In 1990, Philippine Ambassador to Germany Bienvenido Tan Jr. made clear in his letter to German HAM radio amateur Dieter Loffler that according to the Philippine National Mapping and Resource Information Authority, "the Scarborough Reef" or Huangyan Island does not fall within the territorial sovereignty of the Philippines. In 1994, the Philippines' National Mapping and Resource Information Authority issued a document to the U.S. National Association for Amateur Radio, which confirmed the above statement.

In 1997, the Philippines abruptly departed from the above position and made an official territorial claim to China's Huangyan Island. Since then, it has adopted domestic legislations and issued official documents, looking for excuses and creating the basis for its change of position. This was more than half a century after the Chinese government first approved and published the name of Huangyan Island.

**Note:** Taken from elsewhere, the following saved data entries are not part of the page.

Al 2.727 4.691 9.385
Al 0.004 0.008 9.484
Al -5.39 3.127 9.477
Al 0.004 3.132 9.455
Al 0.007 6.247 9.49
Al -5.395 6.25 9.472
N 2.719 4.688 11.345
N 0 0.004 11.392
N -2.7 1.561 11.366
N 2.714 1.574 11.389
N -5.396 3.124 11.391
N 0.011 3.13 11.384
N 5.417 3.135 11.366
N -2.694 4.69 11.378
N 0.007 6.253 11.399
Al 0.908 1.569 11.927
Al -1.792 3.127 11.918
Al 3.617 3.135 11.922
Al -4.496 4.694 11.925
Al 0.917 4.69 11.918
Al 6.311 4.693 11.933
Al 3.613 6.24 11.924
Al -1.8 6.25 11.925
Al 0.914 7.811 11.933
Ru -0.892 1.567 19.045
Ru 1.835 1.571 19.042
Ru -4.957 3.888 19.042
Ru -2.259 3.928 19.042
Ru 0.452 3.888 19.043
Ru 3.149 3.928 19.042
Ru 5.861 3.888 19.043
Ru -3.596 6.251 19.045
Ru -0.869 6.255 19.042
Ru 1.812 6.251 19.045
Ru 4.539 6.255 19.042
Ru 0.445 8.612 19.042
Ru 0.466 0.794 21.161
Ru -3.597 3.128 21.162
Ru -0.903 3.129 21.161
Ru 1.812 3.128 21.162
Ru 4.506 3.129 21.161
Ru -4.946 5.462 21.161
Ru -2.239 5.478 21.161
Ru 0.463 5.462 21.161
Ru 3.17 5.478 21.161
Ru 5.871 5.462 21.161
Ru -0.893 7.812 21.162
Ru 1.802 7.813 21.161
Ru -0.893 1.566 23.307
Ru 1.813 1.567 23.308
Ru -4.951 3.907 23.307
Ru -2.247 3.91 23.308
Ru 0.458 3.907 23.307
Ru 3.162 3.91 23.308
Ru 5.867 3.907 23.307
Ru -3.598 6.25 23.307
Ru -0.892 6.251 23.308
Ru 1.811 6.25 23.306
Ru 4.517 6.251 23.308
Ru 0.458 8.594 23.308
Ru 0.459 0.785 25.447
Ru -3.597 3.129 25.447
Ru -0.891 3.128 25.447
Ru 1.811 3.129 25.447
Ru 4.517 3.128 25.447
Ru -4.95 5.471 25.447
Ru -2.246 5.469 25.447
Ru 0.459 5.471 25.447
Ru 3.163 5.469 25.447
Ru 5.867 5.471 25.447
Ru -0.893 7.813 25.447
Ru 1.813 7.812 25.447
Ru -0.891 1.569 27.58
Ru 1.814 1.568 27.581
Ru -4.947 3.91 27.581
Ru -2.243 3.911 27.581
Ru 0.462 3.91 27.581
Ru 3.166 3.911 27.581
Ru 5.871 3.91 27.581
Ru -3.595 6.253 27.58
Ru -0.89 6.252 27.581
Ru 1.814 6.253 27.58
Ru 4.518 6.252 27.581
Ru 0.462 8.595 27.581
Ru 0.463 0.788 29.626
Ru -3.595 3.13 29.626
Ru -0.891 3.13 29.626
Ru 1.814 3.13 29.626
Ru 4.518 3.13 29.626
Ru -4.946 5.471 29.626
Ru -2.241 5.472 29.626
Ru 0.462 5.471 29.626
Ru 3.167 5.472 29.626
Ru 5.871 5.471 29.626
Ru -0.89 7.814 29.626
Ru 1.814 7.814 29.626
Pb -11.937 1.695 27.907
Pb -3.571 4.772 27.948
O -3.907 1.482 28
O -9.695 2.033 27.963
Pb -9.237 4.273 27.966
O -5.894 5.08 28.087
O -1.39 2.838 29.633
O -7.484 2.914 29.56
O -2.086 0.034 29.674
O -8.033 0.1 29.866
O -11.127 0.723 29.932
Zr -9.211 1.71 29.944
Zr -3.236 1.819 29.902
Zr -0.311 4.61 29.906
Zr -6.307 4.552 29.993
O -4.508 3.433 30.088
O -10.459 3.564 30.111
O -4.851 0.515 30.522
O -0.582 4.55 31.946
O -2.817 1.74 32.015
O -8.967 1.997 32.001
Pb -0.331 1.963 32.013
Pb -3.363 4.835 31.96
Pb -6.202 1.612 32.083
Pb -9.321 4.433 32.069
O -6.661 4.691 32.054
O -4.787 0.407 33.66
O -10.768 3.229 33.657
O -10.773 0.407 33.886
O -4.779 3.228 33.91
Zr -9.272 1.776 34.08
Zr -3.275 1.845 34.08
Zr -6.287 4.604 34.08
Zr -0.292 4.675 34.081
O -1.961 0.185 34.353
O -7.613 0.61 34.36
O -1.619 3.014 34.366
O -7.939 3.431 34.368
O -3.662 1.527 36.152
Pb -6.281 1.636 36.15
Pb -0.334 2.005 36.155
O -9.657 2.084 36.152
O -11.889 4.371 36.152
Pb -9.221 4.45 36.151
Pb -3.269 4.809 36.156
O -5.901 4.92 36.152
O -1.957 0.19 37.948
O -7.608 0.615 37.945
O -1.622 3.017 37.938
O -7.945 3.437 37.938
Zr -9.271 1.776 38.224
Zr -3.275 1.845 38.225
Zr -6.288 4.605 38.225
Zr -0.292 4.675 38.225
O -10.768 0.401 38.419
O -4.783 3.223 38.394
O -4.783 0.403 38.645
O -10.772 3.224 38.648
Pb -6.209 1.603 40.285
O -2.908 1.713 40.286
O -8.874 1.95 40.285
Pb -0.251 2.042 40.289
Pb -9.304 4.41 40.282
O -0.694 4.501 40.286
O -6.66 4.736 40.285
Pb -3.342 4.849 40.289
O -4.787 0.407 41.926
O -10.768 3.229 41.924
O -10.773 0.407 42.153
O -4.779 3.228 42.176
Zr -9.272 1.776 42.347
Zr -3.275 1.845 42.347
Zr -6.287 4.604 42.347
Zr -0.292 4.675 42.348
O -1.961 0.185 42.62
O -7.613 0.61 42.627
O -1.619 3.014 42.632
O -7.939 3.431 42.635
O -3.662 1.527 44.419
Pb -6.281 1.636 44.417
Pb -0.334 2.005 44.422
O -9.657 2.084 44.419
O -11.889 4.371 44.419
Pb -9.221 4.45 44.417
Pb -3.269 4.809 44.422
O -5.901 4.92 44.419
O -1.957 0.19 46.215
O -7.608 0.615 46.212
O -1.622 3.017 46.205
O -7.945 3.437 46.205
Zr -9.264 1.784 46.476
Zr -3.276 1.839 46.485
Zr -6.288 4.612 46.484
Zr -0.301 4.667 46.478
O -10.767 0.401 46.648
O -4.789 3.217 46.607
O -4.782 0.4 46.979
O -10.769 3.224 46.978
O -8.928 1.818 48.56

Relaxed structures: P21/m NbSe3(001) on Pm-3m BaSnO3(110)

2 cells of NbSe3(001) on 3 of BaSnO3(110), with [010] along [1-11]; the film is strained by +2.1% and +0.2% in the plane and −0.2% along its normal. The learned potential PET-MAD placed the film on the substrate, for up to three pairs of terminations. DFT then relaxed up to 6 Å on each side of the interface, with the rest of the substrate held and the rest of the film rigid, and the same atoms of each slab alone.

The interface (21 Ba, 12 Nb, 63 O, 36 Se and 21 Sn atoms), relaxed in r2SCAN+rVV10:
153
Lattice="4.1233 5.8312 0 -8.2465 5.8312 0 0 0 48" pbc="T T F"
O -6.184 4.471 6.705
O -2.061 4.47 6.705
O 2.063 4.471 6.705
Ba -4.122 5.684 7.713
Ba 0.001 5.684 7.713
Ba -4.122 11.515 7.713
O 0.001 2.621 7.857
O -4.122 8.452 7.857
O 0.001 8.452 7.857
Sn -2.06 2.974 7.954
Sn 2.063 2.974 7.954
Sn -2.06 8.805 7.954
O -6.185 7.136 9.152
O -2.061 7.136 9.152
O 2.062 7.136 9.152
O -2.065 4.23 9.525
O 2.058 4.23 9.525
O -2.065 10.061 9.525
O -0.001 0.017 10.784
Ba -0.002 2.889 10.835
Sn -6.185 5.826 10.788
O -4.124 5.848 10.784
Sn -2.062 5.826 10.788
O -0.001 5.848 10.784
Sn 2.061 5.826 10.788
Ba -4.126 8.72 10.835
Ba -0.003 8.72 10.835
O -2.062 1.458 12.257
O -6.185 4.373 12.257
O -2.062 4.373 12.257
O 2.062 4.373 12.257
O -6.185 7.289 12.257
O -2.062 7.289 12.257
Ba 0 0 13.715
O -4.123 2.916 13.715
Sn -2.062 2.916 13.715
O 0 2.916 13.715
Sn 2.062 2.916 13.715
Ba -4.123 5.831 13.715
Ba 0 5.831 13.715
O -4.123 8.747 13.715
Sn -2.062 8.747 13.715
O -2.062 1.458 15.173
O -6.185 4.373 15.173
O -2.062 4.373 15.173
O 2.062 4.373 15.173
O -6.185 7.289 15.173
O -2.062 7.289 15.173
O 0 0 16.63
Ba -4.123 2.916 16.63
Ba 0 2.916 16.63
Sn -6.185 5.831 16.63
O -4.123 5.831 16.63
Sn -2.062 5.831 16.63
O 0 5.831 16.63
Sn 2.062 5.831 16.63
Ba -4.123 8.747 16.63
O -2.062 1.458 18.088
O -6.185 4.373 18.088
O -2.062 4.373 18.088
O 2.062 4.373 18.088
O -6.185 7.289 18.088
O -2.062 7.289 18.088
Ba 0 0 19.546
O -4.123 2.916 19.546
Sn -2.062 2.916 19.546
O 0 2.916 19.546
Sn 2.062 2.916 19.546
Ba -4.123 5.831 19.546
Ba 0 5.831 19.546
O -4.123 8.747 19.546
Sn -2.062 8.747 19.546
O -2.062 1.458 21.004
O -6.185 4.373 21.004
O -2.062 4.373 21.004
O 2.062 4.373 21.004
O -6.185 7.289 21.004
O -2.062 7.289 21.004
Ba 0.016 2.89 22.427
Sn -2.054 5.838 22.443
O 0.011 5.88 22.445
Ba -0.005 8.738 22.439
O -8.241 5.827 22.483
Sn -6.186 5.822 22.483
O -4.133 5.822 22.48
Sn 2.063 5.823 22.47
Ba -4.123 8.731 22.474
O -1.975 4.282 23.729
O 2.017 4.27 23.791
O -2.079 10.173 23.923
O -2.091 7.222 23.974
O -6.176 7.191 24.062
O 2.091 7.156 24.077
O 0.055 8.642 25.206
Sn -2.042 3.002 25.273
O -4.145 8.676 25.321
O -0.02 2.644 25.372
Sn 2.029 2.958 25.358
Ba -4.088 5.82 25.418
Ba -0.025 5.798 25.386
Sn -2.035 8.759 25.393
Ba -4.117 11.554 25.481
O -2.046 4.529 26.496
O 1.896 4.507 26.561
O -5.995 4.548 26.757
Se -1.647 7.643 27.724
Se -6.271 7.008 28.233
Se -4.324 9.746 28.468
Se -1.418 1.36 28.568
Se 0.637 4.379 28.569
Se -3.159 4.784 28.594
Nb -5.929 4.353 28.735
Nb -3.698 7.353 29.343
Nb 0.419 2.272 30.269
Nb 2.425 5.127 30.323
Se -2.217 1.887 30.704
Se -4.226 5.209 30.693
Se -1.837 8.16 30.682
Se -0.179 4.763 30.8
Se -7.459 5.597 31.06
Se -5.387 8.493 31.192
Se 0.207 2.353 33.044
Se 2.269 5.268 33.044
Se -5.123 6.136 33.459
Se -3.062 9.052 33.459
Se -3.836 3.069 33.603
Se -1.775 5.985 33.603
Nb -7.68 5.769 34.08
Nb -5.618 8.684 34.08
Nb -3.511 5.018 35.371
Nb -1.449 7.933 35.371
Se 0.9 1.873 35.84
Se -2.953 2.45 35.822
Se 2.962 4.789 35.84
Se -0.891 5.365 35.822
Se -6.032 4.595 36.123
Se -3.97 7.51 36.123
Se -3.487 4.991 38.084
Se -1.426 7.906 38.084
Se -2.109 1.838 38.266
Se -0.047 4.753 38.266
Se -6.541 7.152 38.486
Se -4.48 10.068 38.486
Nb -5.985 4.569 38.879
Nb -3.923 7.485 38.879
Nb -1.817 3.821 39.984
Nb 0.244 6.736 39.984
Se -5.639 6.511 40.646
Se -3.577 9.427 40.646
Se -4.358 3.424 40.763
Se -2.296 6.339 40.763
Se -1.838 1.647 41.366
Se 0.223 4.563 41.366

The strained slab of P21/m NbSe3(001) alone (12 Nb and 36 Se atoms), relaxed in r2SCAN+rVV10:
48
Lattice="4.1233 5.8312 0 -8.2465 5.8312 0 0 0 28" pbc="T T F"
Se -1.915 8.248 6.924
Se -3.422 4.94 7.819
Se -6.193 6.898 7.976
Se -4.328 9.953 7.96
Se -1.43 1.357 8.195
Se 0.619 4.253 8.195
Nb -5.946 4.296 8.642
Nb -3.656 7.535 8.643
Nb 0.441 2.207 9.89
Nb 2.443 5.165 9.925
Se -3.899 5.277 10.116
Se -2.199 1.918 10.326
Se -0.166 4.793 10.325
Se -1.835 8.191 10.289
Se -7.442 5.56 10.717
Se -5.348 8.521 10.717
Se 0.261 2.33 12.624
Se 2.322 5.246 12.624
Se -5.07 6.113 13.04
Se -3.008 9.029 13.04
Se -3.783 3.047 13.183
Se -1.721 5.963 13.183
Nb -7.626 5.746 13.661
Nb -5.565 8.662 13.661
Nb -3.457 4.995 14.951
Nb -1.395 7.911 14.951
Se 0.954 1.851 15.42
Se -2.899 2.427 15.401
Se 3.016 4.766 15.42
Se -0.838 5.343 15.401
Se -5.978 4.572 15.703
Se -3.917 7.488 15.703
Se -3.434 4.968 17.664
Se -1.372 7.884 17.664
Se -2.055 1.815 17.846
Se 0.006 4.731 17.846
Se -6.488 7.13 18.066
Se -4.426 10.045 18.066
Nb -5.931 4.547 18.459
Nb -3.869 7.463 18.459
Nb -1.764 3.798 19.564
Nb 0.298 6.714 19.564
Se -5.585 6.489 20.226
Se -3.524 9.404 20.226
Se -4.304 3.401 20.343
Se -2.243 6.317 20.343
Se -1.785 1.625 20.946
Se 0.277 4.54 20.946

The interface (21 Ba, 12 Nb, 63 O, 36 Se and 21 Sn atoms), relaxed in r2SCAN+rVV10:
153
Lattice="4.1233 5.8312 0 -8.2465 5.8312 0 0 0 48" pbc="T T F"
O -6.184 4.471 6.988
O -2.061 4.47 6.988
O 2.063 4.471 6.988
Ba -4.122 5.684 7.996
Ba 0.001 5.684 7.996
Ba -4.122 11.515 7.996
O 0.001 2.621 8.14
O -4.122 8.452 8.14
O 0.001 8.452 8.14
Sn -2.06 2.974 8.237
Sn 2.063 2.974 8.237
Sn -2.06 8.805 8.237
O -6.185 7.136 9.435
O -2.061 7.136 9.435
O 2.062 7.136 9.435
O -2.065 4.23 9.808
O 2.058 4.23 9.808
O -2.065 10.061 9.808
O -0.001 0.017 11.067
Ba -0.002 2.889 11.118
Sn -6.185 5.826 11.071
O -4.124 5.848 11.067
Sn -2.062 5.826 11.071
O -0.001 5.848 11.067
Sn 2.061 5.826 11.071
Ba -4.126 8.72 11.118
Ba -0.003 8.72 11.118
O -2.062 1.458 12.54
O -6.185 4.373 12.54
O -2.062 4.373 12.54
O 2.062 4.373 12.54
O -6.185 7.289 12.54
O -2.062 7.289 12.54
Ba 0 0 13.998
O -4.123 2.916 13.998
Sn -2.062 2.916 13.998
O 0 2.916 13.998
Sn 2.062 2.916 13.998
Ba -4.123 5.831 13.998
Ba 0 5.831 13.998
O -4.123 8.747 13.998
Sn -2.062 8.747 13.998
O -2.062 1.458 15.456
O -6.185 4.373 15.456
O -2.062 4.373 15.456
O 2.062 4.373 15.456
O -6.185 7.289 15.456
O -2.062 7.289 15.456
O 0 0 16.913
Ba -4.123 2.916 16.913
Ba 0 2.916 16.913
Sn -6.185 5.831 16.913
O -4.123 5.831 16.913
Sn -2.062 5.831 16.913
O 0 5.831 16.913
Sn 2.062 5.831 16.913
Ba -4.123 8.747 16.913
O -2.062 1.458 18.371
O -6.185 4.373 18.371
O -2.062 4.373 18.371
O 2.062 4.373 18.371
O -6.185 7.289 18.371
O -2.062 7.289 18.371
Ba 0 0 19.829
O -4.123 2.916 19.829
Sn -2.062 2.916 19.829
O 0 2.916 19.829
Sn 2.062 2.916 19.829
Ba -4.123 5.831 19.829
Ba 0 5.831 19.829
O -4.123 8.747 19.829
Sn -2.062 8.747 19.829
O -2.062 1.458 21.287
O -6.185 4.373 21.287
O -2.062 4.373 21.287
O 2.062 4.373 21.287
O -6.185 7.289 21.287
O -2.062 7.289 21.287
Ba 0.006 2.895 22.713
Sn -2.052 5.838 22.736
Sn 2.066 5.825 22.748
O 0.006 5.876 22.738
Ba -4.112 8.742 22.739
Ba -0.006 8.734 22.73
O -8.236 5.835 22.756
Sn -6.188 5.827 22.763
O -4.128 5.834 22.765
O 2.025 4.225 23.98
O -2.005 4.318 24.09
O -2.047 10.181 24.207
O -6.193 7.203 24.35
O -2.075 7.228 24.266
O 2.098 7.16 24.355
O 0.051 8.613 25.517
Sn -2.055 2.981 25.595
Sn 2.057 3.006 25.593
O -4.115 8.651 25.581
O -0.027 2.747 25.677
Ba -4.126 5.836 25.661
Ba -0.013 5.786 25.699
Sn -2.033 8.758 25.681
Ba -4.088 11.599 25.801
O 2.013 4.614 26.683
O -2.154 4.525 26.878
O -5.995 4.497 27.047
Se -1.627 7.574 28.043
Se -6.247 6.941 28.558
Se -4.334 9.705 28.697
Se -1.422 1.219 28.786
Se 0.62 4.174 28.84
Se -3.1 4.674 28.751
Nb -5.938 4.281 29.045
Nb -3.741 7.23 29.482
Nb 0.306 2.182 30.559
Nb 2.371 5.084 30.58
Se -0.249 4.728 31.009
Se -4.205 5.155 30.95
Se -1.955 8.187 31.026
Se -2.308 1.834 31.11
Se -7.471 5.478 31.29
Se -5.419 8.395 31.368
Se 0.311 2.166 33.33
Se 2.373 5.081 33.33
Se -3.068 2.351 33.62
Se -1.006 5.267 33.62
Se -4.861 5.838 33.621
Se -2.799 8.754 33.621
Nb -7.478 5.495 34.081
Nb -5.417 8.411 34.081
Nb -1.347 3.327 35.377
Nb 0.715 6.242 35.377
Se -5.752 6.466 35.85
Se -3.691 9.382 35.85
Se -0.847 0.788 35.997
Se 1.214 3.704 35.997
Se -3.773 2.833 36.41
Se -1.712 5.748 36.41
Se -1.205 3.209 38.227
Se 0.856 6.124 38.227
Se -8.055 5.874 38.453
Se -5.993 8.79 38.453
Se -4.193 5.322 38.712
Se -2.131 8.237 38.712
Nb -3.632 2.738 39.123
Nb -1.57 5.654 39.123
Nb 0.327 2.129 40.079
Nb 2.389 5.044 40.079
Se -3.419 4.776 40.838
Se -1.358 7.691 40.838
Se -7.519 5.492 40.895
Se -5.458 8.408 40.895
Se -2.054 1.631 41.088
Se 0.008 4.546 41.088

The strained slab of P21/m NbSe3(001) alone (12 Nb and 36 Se atoms), relaxed in r2SCAN+rVV10:
48
Lattice="4.1233 5.8312 0 -8.2465 5.8312 0 0 0 26.88" pbc="T T F"
Se -3.671 5.073 6.932
Se -1.611 7.989 6.923
Se -6.227 6.879 7.517
Se -4.169 9.796 7.513
Se -1.308 1.213 7.646
Se 0.753 4.128 7.646
Nb -5.754 4.353 8.281
Nb -3.687 7.275 8.281
Nb 0.393 2.196 9.409
Nb 2.454 5.112 9.409
Se -2.22 1.854 9.836
Se -0.159 4.77 9.837
Se -3.984 5.293 10.009
Se -1.918 8.206 10.012
Se -7.407 5.525 10.219
Se -5.345 8.441 10.219
Se 0.369 2.209 12.178
Se 2.43 5.125 12.178
Se -3.01 2.394 12.467
Se -0.948 5.31 12.467
Se -4.804 5.881 12.469
Se -2.742 8.797 12.469
Nb -7.421 5.538 12.929
Nb -5.359 8.454 12.929
Nb -1.289 3.37 14.224
Nb 0.772 6.285 14.224
Se -5.695 6.51 14.697
Se -3.633 9.425 14.697
Se -0.79 0.832 14.845
Se 1.272 3.747 14.845
Se -3.716 2.876 15.258
Se -1.654 5.791 15.258
Se -1.148 3.252 17.074
Se 0.914 6.168 17.074
Se -7.997 5.917 17.301
Se -5.936 8.833 17.301
Se -4.135 5.365 17.56
Se -2.074 8.281 17.56
Nb -3.575 2.782 17.97
Nb -1.513 5.697 17.97
Nb 0.385 2.172 18.926
Nb 2.447 5.088 18.926
Se -3.362 4.819 19.686
Se -7.462 5.535 19.743
Se -1.3 7.735 19.686
Se -5.4 8.451 19.743
Se -1.997 1.674 19.936
Se 0.065 4.59 19.936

Sunset above the waters near Huangyan Island in the South China Sea, June 30, 2014. /CFP
Sunset above the waters near Huangyan Island in the South China Sea, June 30, 2014. /CFP

Sunset above the waters near Huangyan Island in the South China Sea, June 30, 2014. /CFP

The Philippines argued that Huangyan Island was within the 200-nautical-mile exclusive economic zone that it had claimed and was therefore part of Philippine territory. However, the rule of territorial acquisition by "proximity" does not exist in international law. A country cannot use its sovereign rights over resources to deny another country's territorial sovereignty, or to make territorial claims against another country. To do so would not only violate the principle of "the land dominates the sea" but would also violate the UN Charter and the basic norms of international law.

The Philippines also argued that it had "effective jurisdiction" over Huangyan Island. But no matter that there was a Philippines flag raised on the island in 1965 or that there was marine scientific research in a unspecified year, what it proves is not "effective jurisdiction" over Huangyan Island, but the violation of China's territorial sovereignty.

Taking a look at the Philippines' sovereignty claim over Huangyan Island since 1997, one will easily find its legal basis keeps shifting, without the necessary consistency and continuity, which are logically incoherent on many occasions. Perhaps this is because the Philippines wants to draw its conclusions first and then find the necessary evidence. It has to find excuses or make up a basis for its encroachment on China's Huangyan Island, even if these arguments are far-fetched or even absurd in terms of history, facts and jurisprudence.

Philippines' statements in recent years indicate its main concern is the livelihood of fishermen. Since the second half of 2016, the Chinese government and the Philippine government have reached consensus on the proper handling of the South China Sea arbitration case, so that it does not affect relations between the two countries, leading to the turn-around in their bilateral relations.

China has not made concessions on the sovereignty of Huangyan Island, but it has made goodwill arrangements for Filipino fishermen to fish in the waters near Huangyan Island out of the friendship and brotherhood between the two nations.

Recently, the Philippines has reduced its willingness to exercise self-restraint on the South China Sea issue and hyped up maritime development. The maritime tacit understanding that China and the Philippines had formed at the technical and operational levels was broken by the unilateral actions of the Philippines.

At a time when the risk of maritime friction is increasing, the Philippines should realize that it is the right way to properly manage differences and maintain maritime stability through the bilateral communication mechanism between China and the Philippines. Attempts to provoke infringement through paramilitary means, and pretending to be victims to deceive international perception, will only be counterproductive.